Consulting
Not all of the Arthur Andersen & Co. growth came from establishing new local offices. Arthur E. Andersen had pioneered a strategy that bundled audit with consulting services, a strategy that many of his accounting contemporaries warned against as a recipe for conflict of interest. But it became standard practice at Arthur Andersen & Co. for audit and consulting to be presented side by side in the interests of all parties. However, by the 1930s, the market for consulting had dried up, so the warnings were moot for a time.

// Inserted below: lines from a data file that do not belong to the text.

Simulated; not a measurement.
{"formula": "BaAuIn2Sn", "space_group": "I4mm", "property": "plasma frequency and Fermi velocity", "method": {"name": "r²SCAN", "program": "The DFT code and BoltzTraP2 26.3.1", "known_error": "In our tests on 28 metals, its plasma frequencies missed the measured ones by 13% in the median and were mostly too high, most of all in the magnets Fe and FeSn, at 1.7 and 2.6 times the measured."}, "notes": ["BoltzTraP2 interpolated the bands from 918 irreducible k-points. The sums over the Fermi surface are at 300 K, without spin–orbit coupling. The plasma frequency is Drude's, unscreened. All electrons are taken to have one mean free path λ, which isn't calculated. Correlations that make electrons heavier are left out."], "structure": {"cell": {"a": 4.826, "c": 12.072}, "sites": [["Ba", "2a", 0, 0, 0], ["Au", "2a", 0, 0, 0.3765], ["In", "4b", 0, 0.5, 0.2582], ["Sn", "2a", 0, 0, 0.6039]], "relaxed_in": "r²SCAN", "starting_structure": "a calculated one from the Open Quantum Materials Database"}, "values": {"plasma_frequency_eV": 4.46, "rms_fermi_velocity_1e5_m_per_s": 8.09, "resistivity_times_mean_free_path_1e-16_ohm_m2": 21.4, "lowest_plasma_frequency_eV": 3.3, "highest_plasma_frequency_eV": 4.94, "resistivity_times_mean_free_path_along_best_axis_1e-16_ohm_m2": 17.6, "resistivity_times_mean_free_path_along_worst_axis_1e-16_ohm_m2": 37.5}, "ground_state": {"method": "r²SCAN", "program": "dft", "energy_above_hull_meV_per_atom": 0, "magnetic_order": "none"}, "notes_on_the_results": {"notes": ["The plasma frequency is 4.94 eV in the ab plane and 3.30 along c, with a root mean square of 4.46. On their own k-mesh, these sums have 0.33 states per eV and atom at the Fermi level.", "The resistivity times λ is 17.6 × 10⁻¹⁶ Ω m² in the ab plane and 37.5 along c, with a harmonic mean of 21.4."]}, "run_times": {"this_property": ["r²SCAN single point with band energies, 2 runs (5 atoms, 400 k-points): 20 s (bands at 60 k-points) and 32 s (bands at 153 k-points) on 4 vCPUs (AMD EPYC).", "r²SCAN single point with band energies, 5 runs (5 atoms, 400 k-points): from 11 s (bands at 338 k-points) to 26 s (bands at 918 k-points) on 16 vCPUs (AMD EPYC), summing to 94 s.", "BoltzTraP2, band interpolation and Boltzmann transport, 4 runs (5 atoms, 4 bands): from 11 s (153 irreducible k-points) to 13 s (918 irreducible k-points) on 4 vCPUs (AMD EPYC), summing to 47 s.", "Together these used 32 vCPU-minutes."]}}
0.5234, 0.3564, 0.6588], ["Hf", 0.6989, 0.4949, 0.7274], ["P", 0.3243, 0.9124, 0.5649], ["O", 0.0604, 0.6732, 0.6527], ["O", 0.4778, 0.7759, 0.956], ["P", 0.3635, 0.7062, 0.7594], ["O", 0.7688, 0.9242, 0.5669], ["O", 0.8045, 0.4931, 0.8637], ["O", 0.9801, 0.5339, 0.9133], ["O", 0.7602, 0.3625, 0.6913], ["O", 0.1647, 0.2205, 0.583], ["O", 0.9431, 0.6411, 0.8016], ["O", 0.5722, 0.1025, 0.7367], ["Hf", 0.8816, 0.7124, 0.6605], ["O", 0.25, 0.0323, 0.7799], ["O", 0.5599, 0.3609, 0.7437], ["P", 0.3704, 0.8423, 0.9366], ["O", 0.0791, 0.3416, 0.6664], ["O", 0.534, 0.5774, 0.4727], ["O", 0.7414, 0.2576, 0.9267], ["O", 0.794, 0.0328, 0.6648], ["O", 0.5276, 0.899, 0.6768], ["O", 0.3126, 0.1043, 0.8481], ["O", 0.7983, 0.7475, 0.8831], ["P", 0.6314, 0.1991, 0.9418], ["Hf", 0.8781, 0.8827, 0.9051], ["O", 0.9896, 0.3812, 0.5922], ["O", 0.3624, 0.6179, 0.5411], ["O", 0.6398, 0.6103, 0.8363], ["O", 0.8547, 0.325, 0.4514], ["O", 0.6004, 0.1492, 0.6645], ["O", 0.8712, 0.9891, 0.8576], ["O", 0.8651, 0.877, 0.4597], ["O", 0.9172, 0.8649, 0.9727], ["O", 0.9403, 0.2943, 0.872], ["O", 0.6532, 0.1489, 0.4636], ["O", 0.9919, 0.7801, 0.7172], ["O", 0.9939, 0.2388, 0.5049], ["O", 0.8394, 0.203, 0.616], ["O", 0.1349, 0.1178, 0.9806], ["Hf", 0.8746, 0.39, 0.9186], ["Hf", 0.4812, 0.2303, 0.7042], ["O", 0.1607, 0.5439, 0.5867], ["Hf", 0.8516, 0.476, 0.575], ["O", 0.8006, 0.0237, 0.7459], ["O", 0.6948, 0.4357, 0.6018], ["O", 0.0861, 0.5473, 0.7316], ["Hf", 0.0984, 0.5381, 0.7953], ["O", 0.23, 0.6876, 0.7679], ["O", 0.5732, 0.1214, 0.9099], ["O", 0.593, 0.5661, 0.6811]]}, "definitions": "The barrier for holes is the channel's valence edge less the insulator's, and that for electrons is the insulator's conduction edge less the channel's. By our own rule, the glass's valence edge passes over one filled level for every 20 anions, which in oxides usually puts it 0.2 to 0.7 eV under the highest, and with nitrogen can put it further. Its conduction edge passes over up to as many empty levels that are spread over fewer than ten atoms.", "run_times": ["r²SCAN and HSE06 on the channel's crystal in our DFT code (8 atoms): 44 s on 16 vCPUs (Intel Xeon).", "melt, quench and vibrations of the glass with PET-MAD, 6 runs (93 atoms): 1,009 to 1,897 s each on 4 vCPUs (AMD EPYC, Intel Xeon).", "r²SCAN relaxation of the glass in our DFT code, 6 runs (93 atoms): 113 to 845 s each on 16 vCPUs (AMD EPYC).", "levels of the glass in our DFT code, once with HSE06 and twice with dielectric-dependent PBE0, 6 runs (93 atoms): 370 to 1,429 s each on 16 vCPUs (AMD EPYC, Intel Xeon).", "melt and quench of the insulator on the channel with PET-MAD, 10 runs (228 atoms): 677 to 1,354 s each on 16 vCPUs (AMD EPYC, Intel Xeon).", "r²SCAN relaxation of the stack in our DFT code, 10 runs (228 atoms): 340 to 886 s each on 16 vCPUs (AMD EPYC, Intel Xeon)."]}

[1.03, 6.96, 56.54], [3.98, 6.85, 56.29], [3.98, 3.65, 55.07], [2.47, 4.86, 55.26], [5.5, 4.87, 55.25], [2.41, 6.87, 55.21], [5.55, 6.87, 55.21], [2.52, 2.4, 55.24], [5.44, 2.41, 55.24], [1.03, 3.6, 54.9], [3.98, 6.92, 53.87], [1.03, 6.86, 53.77], [3.98, 3.68, 53.3], [1.03, 3.63, 53.11], [1.02, 0.45, 51.98], [5.41, 1.72, 51.9], [2.55, 1.72, 51.9], [5.32, 3.65, 51.84], [2.64, 3.66, 51.84], [2.54, 5.59, 51.89], [5.42, 5.59, 51.89], [1.02, 6.86, 51.79], [1.02, 3.68, 50.59], [3.98, 3.62, 50.39], [1.02, 0.44, 50.1], [1.02, 6.88, 49.9], [1.02, 3.72, 48.74], [5.43, 4.98, 48.64], [2.53, 4.98, 48.64], [5.32, 6.91, 48.63], [2.64, 6.91, 48.63], [5.49, 2.34, 48.63], [2.47, 2.34, 48.63], [3.98, 3.6, 48.52], [1.02, 6.93, 47.37], [3.98, 6.87, 47.16], [1.02, 3.69, 46.88], [3.98, 3.64, 46.67], [3.98, 0.48, 45.52], [2.48, 1.73, 45.42], [5.49, 1.73, 45.42], [2.37, 3.66, 45.41], [5.6, 3.66, 45.41], [5.49, 5.59, 45.4], [2.47, 5.59, 45.4], [3.98, 6.85, 45.3], [3.98, 3.69, 44.15], [1.03, 3.63, 43.94], [3.98, 0.45, 43.65], [3.98, 6.89, 43.45], [3.98, 3.73, 42.3], [2.48, 4.98, 42.19], [5.49, 4.98, 42.19], [2.37, 6.91, 42.18], [5.6, 6.91, 42.18], [2.53, 2.35, 42.18], [5.43, 2.35, 42.18], [1.03, 3.61, 42.07], [1.02, 0.44, 40.92], [1.03, 6.88, 40.71], [3.98, 3.7, 40.43], [1.02, 3.65, 40.22], [1.03, 0.46, 39.08], [5.42, 1.73, 38.93], [2.54, 1.74, 38.94], [5.32, 3.67, 38.97], [2.65, 3.67, 38.97], [2.55, 5.61, 38.93], [5.41, 5.61, 38.93], [1.02, 6.87, 38.83], [1.03, 3.73, 37.72], [3.97, 3.64, 37.49], [1.05, 0.38, 37.2], [1.01, 6.89, 36.95], [1.03, 3.76, 35.94], [5.44, 4.91, 35.57], [2.53, 4.92, 35.59], [5.34, 6.93, 35.62], [2.61, 6.95, 35.66], [5.59, 2.38, 35.79], [2.39, 2.41, 35.66], [3.98, 3.63, 35.65], [3.98, 0.75, 34.43], [3.93, 6.84, 34.21], [3.98, 0.47, 56.54], [1.02, 0.36, 56.29], [1.02, 10.14, 55.07], [5.42, 11.36, 55.26], [2.54, 11.36, 55.25], [5.37, 0.38, 55.21], [2.6, 0.38, 55.21], [5.48, 8.9,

After World War II, the demand for consulting was renewed and the firm invested heavily in IT consulting. Leonard Spacek recognized an opportunity to expand the firm’s consulting practice by developing the potential of a new technology, computers. He sent Joseph S. Glickauf, an Andersen employee who was an expert on mechanical punch-card systems, to attend a prototype computer demonstration at the University of Pennsylvania. Glickauf became an evangelist for the new technology, announcing, “We stand on the threshold of a new technological era as different from the one which we have just passed through as the industrial era differs from the agricultural age the impact of which will not only [affect] the office and the plant, but society itself.”[22] A short time later, in 1952, he led a team that designed and implemented the first business applications for a computer, a payroll and a material control system at General Electric. Glickauf and his team established Arthur Andersen & Co.’s expertise in computer technologies while gaining the advantage over the other big accounting firms.
Despite the fact that the firm had built the largest management information systems consulting practice in the world by 1973, audit remained the focal point of services and power within the partnership. Although the marriage of accounting and computers was valuable to clients, some partners were reluctant to grow the consulting business and, during the late 1950s and 1960s, consulting services accounted for only about 20 percent of the firm’s business.
Although Arthur E. Andersen had ignored conflict of interest warnings, some partners who followed him took a different view. They believed that the new Administrative Services Division offering technical services was at the very edge of appropriate business for an accounting firm. They believed that independent public accounting firms had a responsibility to avoid work that might make management decisions for a client, and they put limits on the work that the Administrative Services Division could do, restricting it to developing and gathering information but not making decisions.[23]